• [What you are asked to do]:
Copy the data exactly from the line that contains "BaAuSb in #194, neutral" through the line that contains "Task: estimate the LDA", keeping both end lines and leaving out everything else.
# # # #
Calculated properties

- trigonal MgBeO$_{2}$ (magnesium beryllium oxide) in P3m1: DFT (PBEsol) volume 9.4 A^3/atom
- rhombohedral Li-Au-Zn-Cd compound Li$_{2}$AuZnCd$_{4}$ in R3m: DFT (PBEsol) volume 17.2 A^3/atom
- rhombohedral CuSbS$_{2}$ in R3m, at 8 GPa: r2SCAN meta-GGA volume 19.4 A^3/atom; vs observed: CuSbS2 (Pnma) at ambient pressure: volume 20.70 Å³/atom (diffraction)
- monoclinic W-Mo-Ir-Cu compound W$_{3}$MoIr$_{2}$Cu$_{2}$ in Pm: SevenNet-l3i5 (machine-learned potential) volume 14.7 A^3/atom
- Cs2Pb2Cl3Br3 in P-4m2, at 4 GPa: r2SCAN meta-GGA volume 34.5 A^3/atom
- tetragonal Ga-Pt compound Ga$_{2}$Pt in P4/mmm: SevenNet-l3i5 (machine-learned potential) volume 18.3 A^3/atom; vs observed: Ga2Pt (Fm-3m): volume 17.21 Å³/atom (diffraction)
- trigonal W$_{4}$Se$_{7}$Te in P3m1, (0001) in-plane biaxial strain of +3%: GFN1-xTB (tight binding) volume 19.8 A^3/atom
- anatase TiO2 in I41/amd, +2% uniaxial strain along [110]: Buckingham (force field) volume 11.4 A^3/atom; vs observed: unstrained TiO2 (I41/amd): volume 11.35 Å³/atom (298 K, diffraction)
- rhombohedral MgZnO$_{2}$ (magnesium zinc oxide) in R$\bar{3}$m, (0001) in-plane biaxial strain of -1%: CHGNet 0.3.0 (machine-learned potential) volume 9.8 A^3/atom
- pyrite PdSe$_{2}$, -3% strain applied along the [111] axis: PET-MAD-S 1.6 (machine-learned potential) volume 20.3 A^3/atom; vs observed: unstrained PdSe2 (Pbca): volume 21.20 Å³/atom (diffraction)
- rhombohedral Fe-Pt-Ni compound FePtNi$_{2}$ in R$\bar{3}$m: DFT (PBEsol) volume 12.1 A^3/atom
- rhombohedral Ni$_{3}$Tl$_{2}$S$_{2}$ (nickel thallium sulfide) in R$\bar{3}$m: DFT (PBE) volume 18.1 A^3/atom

Simulation summary

At the r2SCAN+U level, Na₂UF₆ (No. 147) shows a bulk modulus B_0 of 63 GPa. At the PBEsol, with the gap widened to HSE06's level, YAgS₂ (No. 156) (carriers: holes) shows an ion-clamped dielectric constant (E_g increased to the HSE06 value) of 6.0 and a static dielectric constant with the band gap corrected to the HSE06 value of 15.2. According to r2SCAN+rVV10, a RbAuH₃(301) slab (No. 139) has a surface energy γ of 0.3 J m-2. According to r2SCAN, rhombohedral BaBiO₃ has a density ρ of 7.90 g/cm^3 and a cohesive energy of 4.56 eV per atom. Measurements on BaBiO3 (orthorhombic) find a density of 7.88 g/cm³.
Calculated properties

RPBE ΔSCF on r2SCAN+rVV10 geometries run on bare (110) face of RuAl, surface Ru atom (bonded to 6 Al and 4 Ru, and to C and O of the adsorbate; 0.1 Å above the adsorbate-free surface's top heavy atom) beside intact adsorbed EtCOOH, coverage 1.00 × 10¹⁴ cm⁻² (remark: its lab check passed, but had no case like this) finished: Ru 3d5/2 binding energy shift relative to the substrate peak = 0.46 eV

Calculated properties

Cd5ZnSe5Te in #25, Cd-site In (site 5 of 5), 1 in every 10 substituted; DFT-LDA (remark: doubtful); net spin moment of the cell 0.131 μB; largest spin moment on one atom 0.036 μB
Na2LiCoH6 in #164; PBEsol+DMFT; largest lasting moment of a d shell in the paramagnet 0.069 μB; largest instantaneous moment of a d shell 1.171 μB
Cd2SnGeP2As2 in #5; revPBE0; calculated band gap 1.55 eV
BaAuSb in #194, neutral Au antisite on the Sb site, simulation box of 24 atoms; r2SCAN meta-GGA; calculated gap between filled and empty levels 0.000 eV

First-principles data

Q: What does GAM give for tetragonal Hf2AgAuCu8 in #115?
A: The theoretical bandgap energy is 0.00 eV.

Task: estimate the r2SCAN result for tetragonal CaNi4Sb2 in #140.
Answer: theoretical bandgap energy 0.00 eV

Task: estimate the HSE06 result for a (100) film of BaAg2GaGe (about 9 Å thick (on the ordered crystal's own axes), with Cu for the outermost Ag).
Answer: theoretical bandgap energy 0.00 eV

Task: estimate the HSE06+D3(BJ) result for monoclinic Sb2SSeI2 in #6.
Answer: theoretical bandgap energy 1.39 eV

Q: What does r2SCAN-L give for tetragonal Ta3MnRu2 in #123?
A: The theoretical bandgap energy is 0.00 eV.

Q: What does HSE06 give for the (100) surface of Al2BP2As in I-4m2 (5.5 Å film)?
A: The theoretical bandgap energy is 0.00 eV.

Q: What does vdW-DF-cx give for tetragonal HfTe4 in #124?
A: The theoretical bandgap energy is 0.00 eV.

Q: What does r2SCAN-L give for orthorhombic LaBi2Sb2 in #63?
A: The theoretical bandgap energy is 0.00 eV.

Task: estimate the HISS result for the (010) surface of InGa3N3As in Cm (5.2 Å film).
Answer: theoretical bandgap energy 1.78 eV

Q: What does sX-LDA give for tetragonal KYTe4 in #125?
A: The theoretical bandgap energy is 0.41 eV.

Task: estimate the LDA result for orthorhombic SrAuP in #36 (remark: doubtful: the gap is so narrow that the bands may be crossed or inverted).
Answer: theoretical bandgap energy 0.07 eV

Task: estimate the r2SCAN result for the (010) surface of ScWO4 in Cmmm (3.5 Å film).
Answer: theoretical bandgap energy 0.00 eV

Computed values

We ran r2SCAN+rVV10 on C28H20Cl8N4O10 [P-1] and found that its nearest-neighbour C–H distance is 1.08 angstrom, its nearest-neighbour O–N distance is 1.22 angstrom, its smallest carbon–carbon separation d_min is 1.38 angstrom, its nearest-neighbour C–O distance is 1.43 angstrom and its nearest-neighbour C–Cl distance is 1.71 angstrom.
Computed values

When the gas-phase dissociative electron attachment e⁻ + SnMe3(tBu) → SnMe3⁻ + tBu is calculated with PBE0-D3(BJ)//ωB97X-D3(BJ) (remark: not checked against measurements), the 0 K thermochemical threshold energy is 0.94 eV. We ran r2SCAN on Si solute atom at the [001] symmetric tilt Σ5 (310) grain boundary in face-centred cubic Al (substituting on the most open Al site, one solute atom per 1.01 nm²) (remark: this method missed its lab check) and found that its solute segregation energy, referenced to a substitutional site in bulk Al (negative values favour segregation) is 0.04 eV. We ran RPBE//r2SCAN+rVV10 on the reaction SiCl2(g) → SiCl2* (addition to dangling bonds; the Si atom bridges the two sites) at two neighbouring atoms of a step's edge (bare C and bare C) on otherwise H-covered 4H-SiC(0001) with bilayer steps (2.62 nm² cell) (remark: not checked against measurements; other bonds change too) and found that its E(product) − E(separated reactants) is -1.68 eV. When the gas-phase dissociation Ga(CH2Ph)Cl2 → GaCl2 + CH2Ph is calculated with ωB97M-V//ωB97X-D3(BJ) (remark: not checked against measurements), the bond strength (BDE, 0 K) is 2.66 eV.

First-principles data

When Nb7Sn [I4/mmm] is calculated with MS1, the volume per atom is 18.3 Å^3/atom.

When FeIr3 [Pm-3m] is calculated with PET-OMat-S (machine-learned potential), the volume per atom is 13.9 Å^3/atom.

We ran PET-OMAD-S (machine-learned potential) on PbO [Fm-3m] and found that its volume per atom is 17.4 Å^3/atom. Experiment gives PbO (P4/nmm) a volume of 19.83 Å³/atom (295 K, diffraction).

When InGa2Al3N6 [P3m1] is calculated with SevenNet-0 (machine-learned potential), the volume per atom is 11.8 Å^3/atom.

Calculations on the (100) surface of HgZnTe2 (Pmn21) (6.6 Å film) with mBEEF yield a valence band maximum below the vacuum level of 5.45 eV. Calculations on a sheet of BiAsSe3 (R3m) (2 layers) with vdW-DF-C09 yield a valence band maximum below the vacuum level of 5.45 eV.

GGA-PBEsol gives Nb₂Pd₃ (space group Immm, no. 71) a θD from the mean sound velocity of 369.6 K.

rVV10 predicts that SiTe (space group Cmc2₁, no. 36) has a minimum optical phonon frequency ω_min at the Γ point (imaginary modes negative) of 56.63 cm^-1.

HSE gives GaAlN₂ (space group Pmn2₁, no. 31) a calculated Eg^dir of 4.291 eV.

HISS predicts that PtAu5 (space group Cmmm) (-3.6% biaxial strain in the (100) plane) has an atomic volume of 17 Å³ per atom.

BEEF-vdW predicts that Hf₃GeO₈ (space group Pmmm, no. 47) has an atomic volume of 12 Å³ per atom.

r²SCAN gives TlZrS₂Cl (space group P2₁/m, no. 11) (remark: doubtful) a harmonic average of the effective mass of holes over crystal directions of 0.705 m_0.

GGA-PBEsol gives Ga₄Se₃S₅ (space group P1, no. 1) a speed of sound (longitudinal, polycrystalline) of 3.393 km/s, a vt (polycrystal) of 2.042 km/s and a θD from the mean sound velocity of 238.3 K.

GGA-PBEsol predicts that MgMoRuIr (space group F-43m, no. 216) (lattice fixed to that of MgTaRuIr) has a net magnetic moment μ of 0.0 μ_B/atom.

GGA-PBEsol predicts that In₂PbBr₆ (space group R3, no. 146) has a single-crystal elastic constant C13 of 7.25 GPa, a single-crystal elastic constant C33 of 17.29 GPa, a single-crystal elastic constant C44 of 6.61 GPa, a Poisson's ratio (Hill) of 0.329, a speed of sound (longitudinal, polycrystalline) of 1.746 km/s and a vt (polycrystal) of 0.882 km/s.

GGA-PBEsol predicts that MgZrPd₂ (space group P4/mmm, no. 123) has a cell length a of 3.050 angstrom, a c of 7.177 angstrom, a mass density of 8.165 g/cm3 and a nearest-neighbor distance averaged over all atoms of 2.777 angstrom.

DFT-LDA predicts that VPdSb (space group F-43m, no. 216) (under an applied pressure of 2.5 GPa) (remark: without LO-TO splitting) has a highest phonon wavenumber at q = 0 (without LO–TO splitting) of 201 cm^-1.

HSE gives Ti₂HfZn (space group I4/mmm, no. 139) (lattice fixed to that of Ti₂NbZn) a near-Fermi-level density of states (DOS, window half-width ≈ 0.2 eV) of 0.639 states/eV per atom and an avg. Fermi velocity vF of 2.856 10⁵ m/s.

First-principles data

rev-vdW-DF2 predicts that solid Mo(C12H18)(CO)3 (C12H18 has SMILES Cc1c(C)c(C)c(C)c(C)c1C) (molecular crystal, space group Pbca, 8 formula units per primitive cell, hypothetical packing copied from the Cr analogue) has a d$_{avg}$(Mo–C) of 2.252 Å, a smallest intermolecular O–H separation of 2.37 Å, a smallest intermolecular C–H separation of 2.77 Å and a smallest intermolecular O–C separation of 3.15 Å.
rev-vdW-DF2 predicts that solid Mo(C11H14)(CO)3 (C11H14 has SMILES CC1Cc2ccccc2C1C) (molecular crystal, space group P212121, 4 formula units per primitive cell, hypothetical packing copied from the Cr analogue) has a d$_{avg}$(Mo–C) of 2.247 Å, a smallest intermolecular C–H separation of 2.65 Å, a smallest intermolecular O–H separation of 2.39 Å, a shortest intermolecular C···C distance of 3.43 Å and a smallest intermolecular Mo–O separation of 4.17 Å.
rev-vdW-DF2 gives solid Mo(C7H7O2)(allyl)(CO)2 (C7H7O2 has SMILES COC([O-])=C1C=CC=C1) (molecular crystal, space group C2/c, 4 formula units per primitive cell) a d$_{avg}$(Mo–C) of 2.262 Å, a smallest intermolecular C–H separation of 2.72 Å, a shortest intermolecular C···C distance of 3.30 Å and a smallest intermolecular O–C separation of 3.04 Å.
rev-vdW-DF2 predicts that solid Mo(C16H20)(Me)2 (C16H20 has SMILES CC(C)(c1ccc[cH-]1)C(C)(C)c1ccc[cH-]1) (molecular solid in P21/c, primitive cell of 4 formula units, assumed to pack like the corresponding tungsten compound) has a d$_{avg}$(Mo–C) of 2.298 Å, a shortest intermolecular H···H distance of 2.04 Å, a smallest intermolecular C–H separation of 2.67 Å and a shortest intermolecular C···C distance of 3.34 Å.
rev-vdW-DF2 gives solid Mo(C2HF2N)(CO)5 (C2HF2N has SMILES [C-]#[N+]C(F)F) (molecular solid in P-1, primitive cell of 2 formula units, assumed to pack like the corresponding chromium compound) a d$_{avg}$(Mo–C) of 2.056 Å, a smallest intermolecular O–H separation of 2.35 Å, a smallest intermolecular F–C separation of 3.11 Å, a smallest intermolecular O–C separation of 3.18 Å and a smallest intermolecular Mo–F separation of 4.01 Å.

Simulation summary

crystal; symmetry; system; method; remark; average volume per atom [Å3/atom]; experimental value
1T-PtSe2; P-3m1; +1.5% uniaxial strain along [11-20]; HSE06+D3(BJ); doubtful: it relaxed to a cell whose proportions differ from the given one's by over 8%; 19; unstrained PtSe2 (P-3m1): volume 20.18 Å³/atom (diffraction)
Simulation summary

(010)-oriented monoclinic Ni2AuAg surface (C2/m), 5.5 Å thin film; LDA; density of states within about 0.2 eV of the Fermi level: 1.522 states/eV per atom; spin polarisation near the Fermi level: -71.04 %; largest spin moment on one atom: 0.606 μB
Ge5Si7 (Cm), neutral Si vacancy (site 5 of 7), 36-atom cell; PBE (remark: doubtful); net spin moment of the cell: 0.333 μB; largest spin moment on one atom: 0.203 μB
NiSi, (001)-oriented slab, approximately 8 Å thick, with Pt on the outermost Ni sites; PBEsol; density of states within about 0.2 eV of the Fermi level: 0.369 states/eV per atom
rhombohedral Sn2CGe (R3m), In_Sn (3-fold site), on 1 of 14 sublattice sites; PBEsol; density of states within about 0.4 eV of the Fermi level: 0.179 states/eV per atom
WMoSe4 (P-6m2), neutral Mo vacancy, 24-atom cell, from the pure elements; SevenNet-l3i5+D3(BJ) (machine-learned potential); defect formation energy: 3.7 eV
(001)-oriented NaCl-type SnSe surface, 9.1 Å thin film; r2SCAN (remark: doubtful: it includes the strain energy of another functional's geometry); surface energy: 0.3 J/m2
rhombohedral InCu3O2 (R-3m); SevenNet-0 (machine-learned potential) (remark: doubtful: it relaxed to a cell whose proportions differ from the given one's by over 8%; without LO-TO splitting); top optical phonon: 571 cm-1
Co (Fm-3m), (110) surface, 7.5 Å film; LDA; net moment: 1.7 μB/atom
(11-20)-oriented rhombohedral SrHfCO surface (R3m), 6.9 Å thin film; PW91; calculated smallest direct gap: 0.895 eV
(100)-oriented tetragonal YOCl surface, 9.8 Å thin film; PBE0@PBE; electron affinity: 1.0 eV
orthorhombic HfTi7N4 (Amm2), C_N (site 1 of 3), on 1 of 8 sublattice sites; PET-OMat-S (machine-learned potential); substitution energy: 1.9 eV
(110)-oriented half-Heusler ScPdSb surface, 11.1 Å thin film; r2SCAN; ionization energy: 3.9 eV
trigonal SiC (P3m1), B_C (site 1 of 5), on 1 of 20 sublattice sites; PBE; lattice constant a: 3.106 Å; lattice constant c: 12.77 Å; mean distance from the doped site to its 4 nearest neighbours: 1.959 Å; change in volume per atom: 1.086 %
GeSi2C2Sn (I-4m2), Bi substituting for Sn, 1 in 5; MACE-MPA-0 (machine-learned potential) (remark: doubtful: it relaxed to a cell whose proportions differ from the given one's by over 8%); substitution energy: 1.6 eV
rhombohedral BAlAsBi (R3m); MS2; calculated smallest direct gap: 0.530 eV
trigonal ReMo2O9 (P-3m1); PBEsol; density of states within about 0.4 eV of the Fermi level: 0.136 states/eV per atom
# # # #
• [Result for this exercise]:
BaAuSb in #194, neutral Au antisite on the Sb site, simulation box of 24 atoms; r2SCAN meta-GGA; calculated gap between filled and empty levels 0.000 eV

First-principles data

Q: What does GAM give for tetragonal Hf2AgAuCu8 in #115?
A: The theoretical bandgap energy is 0.00 eV.

Task: estimate the r2SCAN result for tetragonal CaNi4Sb2 in #140.
Answer: theoretical bandgap energy 0.00 eV

Task: estimate the HSE06 result for a (100) film of BaAg2GaGe (about 9 Å thick (on the ordered crystal's own axes), with Cu for the outermost Ag).
Answer: theoretical bandgap energy 0.00 eV

Task: estimate the HSE06+D3(BJ) result for monoclinic Sb2SSeI2 in #6.
Answer: theoretical bandgap energy 1.39 eV

Q: What does r2SCAN-L give for tetragonal Ta3MnRu2 in #123?
A: The theoretical bandgap energy is 0.00 eV.

Q: What does HSE06 give for the (100) surface of Al2BP2As in I-4m2 (5.5 Å film)?
A: The theoretical bandgap energy is 0.00 eV.

Q: What does vdW-DF-cx give for tetragonal HfTe4 in #124?
A: The theoretical bandgap energy is 0.00 eV.

Q: What does r2SCAN-L give for orthorhombic LaBi2Sb2 in #63?
A: The theoretical bandgap energy is 0.00 eV.

Task: estimate the HISS result for the (010) surface of InGa3N3As in Cm (5.2 Å film).
Answer: theoretical bandgap energy 1.78 eV

Q: What does sX-LDA give for tetragonal KYTe4 in #125?
A: The theoretical bandgap energy is 0.41 eV.

Task: estimate the LDA result for orthorhombic SrAuP in #36 (remark: doubtful: the gap is so narrow that the bands may be crossed or inverted).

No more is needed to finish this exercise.